■ TASK DETAILS
The lines to extract run from the first line of the entries through the line that contains "r2SCAN+rVV10 with HSE06"; reproduce exactly those lines and no others.

■ PROVIDED RECORDS
=-=-=-=-=

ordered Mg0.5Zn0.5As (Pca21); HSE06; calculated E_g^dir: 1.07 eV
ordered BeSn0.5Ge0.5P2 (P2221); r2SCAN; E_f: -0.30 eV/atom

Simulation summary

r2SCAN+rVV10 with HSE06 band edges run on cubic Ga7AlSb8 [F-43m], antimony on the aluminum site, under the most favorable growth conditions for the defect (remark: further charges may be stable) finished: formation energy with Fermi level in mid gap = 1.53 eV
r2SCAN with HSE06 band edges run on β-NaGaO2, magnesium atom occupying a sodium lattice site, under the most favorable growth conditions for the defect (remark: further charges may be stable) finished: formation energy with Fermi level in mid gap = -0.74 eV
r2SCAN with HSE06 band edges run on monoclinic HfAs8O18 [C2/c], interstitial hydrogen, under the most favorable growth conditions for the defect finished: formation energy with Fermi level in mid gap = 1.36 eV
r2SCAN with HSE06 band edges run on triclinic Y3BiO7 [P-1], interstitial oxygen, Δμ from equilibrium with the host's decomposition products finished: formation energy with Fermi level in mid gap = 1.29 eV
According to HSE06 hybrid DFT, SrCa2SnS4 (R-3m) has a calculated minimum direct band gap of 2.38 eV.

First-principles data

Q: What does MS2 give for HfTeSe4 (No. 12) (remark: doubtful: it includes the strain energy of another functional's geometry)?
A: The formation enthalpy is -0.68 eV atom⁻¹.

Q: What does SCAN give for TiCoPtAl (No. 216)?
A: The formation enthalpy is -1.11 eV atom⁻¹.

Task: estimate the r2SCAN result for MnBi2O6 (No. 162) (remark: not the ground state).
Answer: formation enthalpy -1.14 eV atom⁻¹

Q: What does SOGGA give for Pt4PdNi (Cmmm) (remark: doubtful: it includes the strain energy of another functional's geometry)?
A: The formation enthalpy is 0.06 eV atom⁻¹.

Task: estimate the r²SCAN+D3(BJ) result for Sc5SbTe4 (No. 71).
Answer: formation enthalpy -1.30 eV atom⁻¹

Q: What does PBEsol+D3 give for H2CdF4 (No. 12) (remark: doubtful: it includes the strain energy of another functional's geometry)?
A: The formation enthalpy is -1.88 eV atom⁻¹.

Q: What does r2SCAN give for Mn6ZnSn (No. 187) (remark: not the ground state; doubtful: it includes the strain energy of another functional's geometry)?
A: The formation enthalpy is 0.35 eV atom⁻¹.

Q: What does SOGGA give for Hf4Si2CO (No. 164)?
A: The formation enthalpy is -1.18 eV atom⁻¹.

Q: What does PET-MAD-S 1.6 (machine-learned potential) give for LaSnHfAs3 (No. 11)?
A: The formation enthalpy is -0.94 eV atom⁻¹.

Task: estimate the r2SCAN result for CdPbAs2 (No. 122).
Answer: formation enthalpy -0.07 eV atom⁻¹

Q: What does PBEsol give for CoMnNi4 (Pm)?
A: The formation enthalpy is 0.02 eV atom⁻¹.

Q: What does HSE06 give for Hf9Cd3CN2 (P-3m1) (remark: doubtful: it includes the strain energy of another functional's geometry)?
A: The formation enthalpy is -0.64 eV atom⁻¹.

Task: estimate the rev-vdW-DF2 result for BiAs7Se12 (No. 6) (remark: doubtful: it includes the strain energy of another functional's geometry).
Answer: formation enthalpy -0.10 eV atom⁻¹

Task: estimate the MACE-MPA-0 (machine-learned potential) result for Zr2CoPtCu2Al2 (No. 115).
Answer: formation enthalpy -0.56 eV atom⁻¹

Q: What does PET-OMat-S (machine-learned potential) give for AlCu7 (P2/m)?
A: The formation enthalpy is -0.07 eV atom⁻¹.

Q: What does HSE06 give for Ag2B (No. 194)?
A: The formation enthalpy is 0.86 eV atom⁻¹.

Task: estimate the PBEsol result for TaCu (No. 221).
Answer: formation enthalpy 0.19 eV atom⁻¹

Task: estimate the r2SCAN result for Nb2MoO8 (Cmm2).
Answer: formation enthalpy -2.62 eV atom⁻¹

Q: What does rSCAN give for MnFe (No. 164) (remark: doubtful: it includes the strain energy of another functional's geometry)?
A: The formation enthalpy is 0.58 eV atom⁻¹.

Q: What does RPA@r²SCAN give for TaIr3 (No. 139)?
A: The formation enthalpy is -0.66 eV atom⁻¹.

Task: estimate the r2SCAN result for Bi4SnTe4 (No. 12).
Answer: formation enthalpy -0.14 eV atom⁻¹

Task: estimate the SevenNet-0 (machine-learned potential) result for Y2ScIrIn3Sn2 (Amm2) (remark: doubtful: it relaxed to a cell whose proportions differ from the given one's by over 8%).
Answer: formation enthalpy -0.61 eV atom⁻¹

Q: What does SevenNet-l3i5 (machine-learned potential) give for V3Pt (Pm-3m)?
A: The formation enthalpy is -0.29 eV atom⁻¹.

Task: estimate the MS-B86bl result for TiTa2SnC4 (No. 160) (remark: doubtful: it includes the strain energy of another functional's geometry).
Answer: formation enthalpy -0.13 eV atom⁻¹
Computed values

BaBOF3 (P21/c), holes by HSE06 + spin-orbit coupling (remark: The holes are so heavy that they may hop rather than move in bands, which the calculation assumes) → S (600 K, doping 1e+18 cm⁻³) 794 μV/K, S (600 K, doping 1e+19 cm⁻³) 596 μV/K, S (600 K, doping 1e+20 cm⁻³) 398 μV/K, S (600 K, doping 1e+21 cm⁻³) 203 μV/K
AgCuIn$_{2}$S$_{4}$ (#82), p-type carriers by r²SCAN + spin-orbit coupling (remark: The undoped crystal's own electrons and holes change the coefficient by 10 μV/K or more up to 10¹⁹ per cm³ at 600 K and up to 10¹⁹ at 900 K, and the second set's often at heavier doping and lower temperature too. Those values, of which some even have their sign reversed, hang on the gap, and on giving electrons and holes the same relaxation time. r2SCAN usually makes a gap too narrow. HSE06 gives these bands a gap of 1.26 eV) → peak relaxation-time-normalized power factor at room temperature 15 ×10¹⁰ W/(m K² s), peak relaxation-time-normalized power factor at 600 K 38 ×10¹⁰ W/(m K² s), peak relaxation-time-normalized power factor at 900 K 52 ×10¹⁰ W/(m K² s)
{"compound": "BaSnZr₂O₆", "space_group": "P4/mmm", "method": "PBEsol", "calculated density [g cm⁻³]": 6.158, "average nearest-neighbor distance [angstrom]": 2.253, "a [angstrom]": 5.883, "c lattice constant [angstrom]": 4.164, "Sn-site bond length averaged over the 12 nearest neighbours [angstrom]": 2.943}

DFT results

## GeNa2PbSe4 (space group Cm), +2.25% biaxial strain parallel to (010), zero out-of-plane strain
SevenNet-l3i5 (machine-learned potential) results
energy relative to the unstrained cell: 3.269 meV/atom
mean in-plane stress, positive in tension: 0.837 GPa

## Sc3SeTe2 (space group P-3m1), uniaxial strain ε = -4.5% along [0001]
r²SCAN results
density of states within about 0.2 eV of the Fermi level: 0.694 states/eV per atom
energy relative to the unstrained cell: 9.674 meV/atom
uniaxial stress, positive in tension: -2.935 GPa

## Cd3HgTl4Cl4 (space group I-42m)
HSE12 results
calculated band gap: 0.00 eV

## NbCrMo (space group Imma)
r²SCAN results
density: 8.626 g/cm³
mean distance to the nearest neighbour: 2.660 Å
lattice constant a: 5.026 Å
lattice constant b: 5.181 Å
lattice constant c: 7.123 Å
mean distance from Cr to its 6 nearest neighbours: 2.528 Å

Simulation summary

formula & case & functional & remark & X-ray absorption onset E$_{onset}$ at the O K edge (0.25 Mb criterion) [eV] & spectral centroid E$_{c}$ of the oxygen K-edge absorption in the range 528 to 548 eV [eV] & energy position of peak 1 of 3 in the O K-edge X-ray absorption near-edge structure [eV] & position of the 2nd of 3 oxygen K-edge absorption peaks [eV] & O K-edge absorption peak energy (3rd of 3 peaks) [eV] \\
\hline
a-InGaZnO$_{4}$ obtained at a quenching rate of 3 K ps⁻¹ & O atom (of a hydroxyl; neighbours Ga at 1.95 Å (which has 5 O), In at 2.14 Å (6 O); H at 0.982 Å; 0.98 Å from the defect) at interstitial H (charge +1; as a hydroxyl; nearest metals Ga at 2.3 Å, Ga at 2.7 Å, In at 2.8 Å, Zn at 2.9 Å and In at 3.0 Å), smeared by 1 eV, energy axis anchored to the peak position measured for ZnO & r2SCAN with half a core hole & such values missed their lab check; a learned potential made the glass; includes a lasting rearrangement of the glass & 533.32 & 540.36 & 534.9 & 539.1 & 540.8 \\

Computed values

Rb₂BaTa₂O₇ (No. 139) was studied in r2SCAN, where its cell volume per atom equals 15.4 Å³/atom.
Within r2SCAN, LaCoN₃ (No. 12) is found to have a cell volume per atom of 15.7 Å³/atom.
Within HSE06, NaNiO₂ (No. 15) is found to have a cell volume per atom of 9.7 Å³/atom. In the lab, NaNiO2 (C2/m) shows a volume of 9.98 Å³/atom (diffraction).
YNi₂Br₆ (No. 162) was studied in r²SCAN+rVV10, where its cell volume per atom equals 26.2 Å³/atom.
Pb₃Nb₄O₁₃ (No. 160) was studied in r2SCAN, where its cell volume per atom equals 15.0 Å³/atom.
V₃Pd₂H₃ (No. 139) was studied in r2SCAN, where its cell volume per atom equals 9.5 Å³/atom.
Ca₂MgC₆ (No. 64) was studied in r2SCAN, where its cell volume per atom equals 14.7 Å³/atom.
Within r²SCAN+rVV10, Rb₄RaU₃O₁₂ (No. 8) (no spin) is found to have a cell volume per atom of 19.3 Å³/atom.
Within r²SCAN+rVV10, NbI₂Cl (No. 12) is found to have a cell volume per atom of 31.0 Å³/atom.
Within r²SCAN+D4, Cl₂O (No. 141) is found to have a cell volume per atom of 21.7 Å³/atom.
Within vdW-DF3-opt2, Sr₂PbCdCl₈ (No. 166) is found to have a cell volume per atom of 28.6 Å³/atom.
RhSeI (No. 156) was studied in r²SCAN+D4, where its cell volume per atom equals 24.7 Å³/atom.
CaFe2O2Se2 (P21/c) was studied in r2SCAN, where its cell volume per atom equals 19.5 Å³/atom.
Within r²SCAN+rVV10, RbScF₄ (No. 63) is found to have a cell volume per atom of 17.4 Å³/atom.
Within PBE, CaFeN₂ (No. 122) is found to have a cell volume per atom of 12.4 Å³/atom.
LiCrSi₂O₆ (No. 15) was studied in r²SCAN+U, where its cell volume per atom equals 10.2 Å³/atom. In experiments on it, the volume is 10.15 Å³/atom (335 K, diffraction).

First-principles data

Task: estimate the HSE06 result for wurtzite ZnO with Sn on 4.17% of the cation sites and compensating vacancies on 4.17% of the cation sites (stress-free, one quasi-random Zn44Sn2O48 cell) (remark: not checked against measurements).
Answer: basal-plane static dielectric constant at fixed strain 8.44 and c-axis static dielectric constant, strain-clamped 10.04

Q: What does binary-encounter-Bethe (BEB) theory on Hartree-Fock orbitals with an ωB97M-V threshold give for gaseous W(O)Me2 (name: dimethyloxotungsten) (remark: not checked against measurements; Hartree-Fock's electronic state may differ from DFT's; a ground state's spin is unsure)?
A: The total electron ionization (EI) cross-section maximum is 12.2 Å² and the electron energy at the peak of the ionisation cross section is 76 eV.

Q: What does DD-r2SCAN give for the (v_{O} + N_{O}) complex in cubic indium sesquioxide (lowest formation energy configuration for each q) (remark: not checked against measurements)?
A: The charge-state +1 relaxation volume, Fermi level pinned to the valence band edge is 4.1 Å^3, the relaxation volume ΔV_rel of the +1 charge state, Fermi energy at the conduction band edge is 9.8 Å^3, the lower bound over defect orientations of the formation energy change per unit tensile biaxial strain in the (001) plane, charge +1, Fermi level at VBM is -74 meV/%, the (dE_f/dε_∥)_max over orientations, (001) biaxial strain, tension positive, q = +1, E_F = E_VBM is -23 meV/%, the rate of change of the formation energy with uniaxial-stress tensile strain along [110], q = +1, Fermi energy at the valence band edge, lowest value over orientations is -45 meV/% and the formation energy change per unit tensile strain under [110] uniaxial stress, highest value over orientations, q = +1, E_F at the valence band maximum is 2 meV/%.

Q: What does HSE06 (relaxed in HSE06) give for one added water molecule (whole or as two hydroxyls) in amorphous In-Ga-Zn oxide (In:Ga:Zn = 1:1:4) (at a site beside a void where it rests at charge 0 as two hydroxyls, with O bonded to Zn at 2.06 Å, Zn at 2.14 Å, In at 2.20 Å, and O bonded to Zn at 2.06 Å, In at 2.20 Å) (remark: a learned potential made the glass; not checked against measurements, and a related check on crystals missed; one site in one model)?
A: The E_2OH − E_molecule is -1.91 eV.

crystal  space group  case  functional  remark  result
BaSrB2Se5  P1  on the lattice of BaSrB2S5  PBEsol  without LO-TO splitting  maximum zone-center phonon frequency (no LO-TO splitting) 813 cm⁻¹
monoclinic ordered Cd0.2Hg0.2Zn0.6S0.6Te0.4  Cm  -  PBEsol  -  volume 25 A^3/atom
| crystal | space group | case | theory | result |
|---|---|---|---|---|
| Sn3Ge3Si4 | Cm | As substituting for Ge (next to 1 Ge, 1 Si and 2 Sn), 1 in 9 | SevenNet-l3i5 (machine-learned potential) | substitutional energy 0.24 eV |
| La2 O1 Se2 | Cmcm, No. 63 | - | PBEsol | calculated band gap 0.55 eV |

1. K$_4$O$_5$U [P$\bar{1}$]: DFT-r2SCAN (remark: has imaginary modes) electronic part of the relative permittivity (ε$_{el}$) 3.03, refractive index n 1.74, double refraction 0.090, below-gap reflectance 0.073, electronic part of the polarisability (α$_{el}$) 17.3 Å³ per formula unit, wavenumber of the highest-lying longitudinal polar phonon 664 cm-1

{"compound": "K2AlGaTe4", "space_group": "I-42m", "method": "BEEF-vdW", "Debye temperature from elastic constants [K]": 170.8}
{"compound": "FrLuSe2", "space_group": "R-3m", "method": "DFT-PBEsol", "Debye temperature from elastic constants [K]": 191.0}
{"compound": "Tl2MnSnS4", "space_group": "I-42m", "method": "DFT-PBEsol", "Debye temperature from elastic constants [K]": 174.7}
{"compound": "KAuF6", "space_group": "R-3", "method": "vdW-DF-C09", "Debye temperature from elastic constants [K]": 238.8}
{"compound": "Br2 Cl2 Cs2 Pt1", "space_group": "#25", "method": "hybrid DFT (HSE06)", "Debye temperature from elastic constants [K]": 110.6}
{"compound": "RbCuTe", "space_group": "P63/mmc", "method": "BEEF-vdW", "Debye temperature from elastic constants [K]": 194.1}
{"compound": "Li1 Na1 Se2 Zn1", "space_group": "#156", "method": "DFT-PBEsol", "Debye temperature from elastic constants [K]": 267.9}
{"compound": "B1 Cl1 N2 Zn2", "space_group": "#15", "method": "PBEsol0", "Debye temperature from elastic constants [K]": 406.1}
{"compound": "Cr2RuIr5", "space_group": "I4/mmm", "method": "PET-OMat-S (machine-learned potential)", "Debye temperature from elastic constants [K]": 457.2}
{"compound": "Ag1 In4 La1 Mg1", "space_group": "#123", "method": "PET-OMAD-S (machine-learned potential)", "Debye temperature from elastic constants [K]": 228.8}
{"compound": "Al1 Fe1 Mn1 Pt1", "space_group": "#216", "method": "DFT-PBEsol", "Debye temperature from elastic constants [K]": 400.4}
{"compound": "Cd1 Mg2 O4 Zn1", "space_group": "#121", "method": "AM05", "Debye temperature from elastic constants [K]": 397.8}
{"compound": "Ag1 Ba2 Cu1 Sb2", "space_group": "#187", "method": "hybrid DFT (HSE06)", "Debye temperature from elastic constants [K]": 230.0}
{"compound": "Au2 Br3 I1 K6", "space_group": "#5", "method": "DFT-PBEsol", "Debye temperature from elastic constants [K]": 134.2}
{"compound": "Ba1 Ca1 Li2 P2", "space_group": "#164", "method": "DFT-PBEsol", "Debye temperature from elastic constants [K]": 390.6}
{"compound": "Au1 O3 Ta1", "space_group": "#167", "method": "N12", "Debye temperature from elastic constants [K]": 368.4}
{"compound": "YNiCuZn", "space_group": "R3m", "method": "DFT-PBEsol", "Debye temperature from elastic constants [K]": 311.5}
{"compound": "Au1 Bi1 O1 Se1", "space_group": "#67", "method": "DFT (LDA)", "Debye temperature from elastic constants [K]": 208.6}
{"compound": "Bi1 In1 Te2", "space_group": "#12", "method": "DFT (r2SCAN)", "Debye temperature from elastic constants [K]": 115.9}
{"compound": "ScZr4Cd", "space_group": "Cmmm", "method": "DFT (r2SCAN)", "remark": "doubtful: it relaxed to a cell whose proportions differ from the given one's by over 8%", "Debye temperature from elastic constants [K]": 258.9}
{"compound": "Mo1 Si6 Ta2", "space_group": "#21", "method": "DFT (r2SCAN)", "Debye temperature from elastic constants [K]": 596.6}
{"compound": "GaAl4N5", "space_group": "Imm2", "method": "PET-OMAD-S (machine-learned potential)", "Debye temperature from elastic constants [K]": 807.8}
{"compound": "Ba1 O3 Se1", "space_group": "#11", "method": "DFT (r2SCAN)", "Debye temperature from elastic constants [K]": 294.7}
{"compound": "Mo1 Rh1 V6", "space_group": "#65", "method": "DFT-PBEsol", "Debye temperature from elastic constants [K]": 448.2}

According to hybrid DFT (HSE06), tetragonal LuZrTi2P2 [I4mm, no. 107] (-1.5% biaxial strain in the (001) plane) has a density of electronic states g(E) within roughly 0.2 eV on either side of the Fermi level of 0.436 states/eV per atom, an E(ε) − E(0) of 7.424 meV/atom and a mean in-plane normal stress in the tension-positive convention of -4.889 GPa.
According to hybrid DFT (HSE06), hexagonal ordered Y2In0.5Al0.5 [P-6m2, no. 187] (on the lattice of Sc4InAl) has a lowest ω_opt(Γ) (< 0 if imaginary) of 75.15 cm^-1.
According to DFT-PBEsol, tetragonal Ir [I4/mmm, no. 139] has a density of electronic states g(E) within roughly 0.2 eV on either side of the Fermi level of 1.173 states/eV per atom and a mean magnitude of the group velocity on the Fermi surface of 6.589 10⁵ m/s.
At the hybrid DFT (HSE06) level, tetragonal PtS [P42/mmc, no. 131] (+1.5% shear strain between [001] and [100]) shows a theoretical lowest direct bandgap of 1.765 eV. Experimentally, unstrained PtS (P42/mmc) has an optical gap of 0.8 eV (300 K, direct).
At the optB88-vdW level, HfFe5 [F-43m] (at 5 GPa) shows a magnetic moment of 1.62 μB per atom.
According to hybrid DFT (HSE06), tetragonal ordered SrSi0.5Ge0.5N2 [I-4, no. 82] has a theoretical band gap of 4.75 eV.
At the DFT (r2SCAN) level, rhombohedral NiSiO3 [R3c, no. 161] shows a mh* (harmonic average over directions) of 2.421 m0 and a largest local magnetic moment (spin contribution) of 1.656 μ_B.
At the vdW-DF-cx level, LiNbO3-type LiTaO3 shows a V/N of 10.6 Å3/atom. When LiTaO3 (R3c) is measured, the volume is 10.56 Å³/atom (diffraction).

=-=-=-=-=

■ WRITTEN ANSWER
ordered Mg0.5Zn0.5As (Pca21); HSE06; calculated E_g^dir: 1.07 eV
ordered BeSn0.5Ge0.5P2 (P2221); r2SCAN; E_f: -0.30 eV/atom

Simulation summary

r2SCAN+rVV10 with HSE06 band edges run on cubic Ga7AlSb8 [F-43m], antimony on the aluminum site, under the most favorable growth conditions for the defect (remark: further charges may be stable) finished: formation energy with Fermi level in mid gap = 1.53 eV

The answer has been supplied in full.